Intimate Bonds illuminates how slaves and free people of color challenged the hardening racial and social hierarchies of the eighteenth century. . . . The well-crafted blend of deep archival research and insightful prose makes Intimate Bonds a terrific addition to seminars on race, colonialism, and gender, as well as the Atlantic World, early America, early Latin America, and France.--Journal of Social History Palmer's sensitive readings, rich analysis, and fascinating microhistories make the book a great read--a must-read, in fact--for anyone interested in questions of power, racial identity, and gender dynamics in the Atlantic World.--American Historical Review The author's greatest strength lies in her ability to utilize multiple sources to provide a macro overview of changing French and colonial political and social practices while simultaneously foregrounding the very personal experiences of several families. . . . At all times Palmer writes with great lucidity, and her prose is engaging from the first page.--Journal of Eighteenth-Century Studies Intimate Bonds is an impressive work of research exploring how individuals and families in the eighteenth-century French Atlantic were affected by, responded to, and shaped notions of race, slavery, gender, family, and empire.
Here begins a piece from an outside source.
{"compound": "step in which adsorbed CH₂CHCHCH₂ and adsorbed O react to give adsorbed CH₂CHCHCH and adsorbed OH on Ru(101̄1)", "method": "harmonic transition-state theory on RPBE//rev-vdW-DF2", "base-10 logarithm of the per-site forward rate constant in s⁻¹ at 200 °C and unit coverages": 0.5, "base-10 logarithm of the per-site forward rate constant in s⁻¹ at 300 °C and unit coverages": 2.8, "base-10 logarithm of the per-site forward rate constant in s⁻¹ at 400 °C and unit coverages": 4.4, "log10 of the reverse rate coefficient in s⁻¹ per surface site at 300 °C, for unit coverages of the reacting species": 5.2}
{"compound": "Ti(CH₃)* dissociation into Ti(CH₂)* and H* on the Si-terminated C49-TiSi₂(021) surface (a < c < b)", "method": "harmonic transition-state theory on r²SCAN+rVV10//rev-vdW-DF2", "remark": "the same calculation in rev-vdW-DF2 missed its lab check on barriers; the barrier may be too low, as DFT didn't follow the whole path", "log10 of the forward rate constant in s⁻¹ at 200 °C": 3.8, "log10 of the forward rate constant in s⁻¹ at 300 °C": 5.3, "log10 of the forward rate constant in s⁻¹ at 400 °C": 6.4, "log10 of the reverse rate coefficient in s⁻¹ per surface site at 300 °C, for unit coverages of the reacting species": 5.2}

It creatively examines how intimacies shaped the construction of all these notions . . . [A] very compelling new book that will challenge the ways scholars think about race, slavery, gender, family, and empire in the French context.--William and Mary Quarterly Intimate Bonds is a deeply-researched book that offers an important intervention in the fields of early modern French and French Atlantic history. Analyzing a broader range of actors than previous historians, Jennifer L. Palmer sheds important new light on the contested, constructed, and shifting meanings of 'race' in the French Atlantic world.--Brett Rushforth, University of Oregon A striking and original study that will engage both scholars and students in its vivid exploration of families and people in eighteenth-century Atlantic France. Extensive and detailed archival research undergirds each narrative gem. The prose is simple and lively, hiding the author's hard work of empirically verifying familial and historical connections.--Sue Peabody, Washington State University


Author Information

Jennifer L. Palmer is Associate Professor of History at the University of Georgia.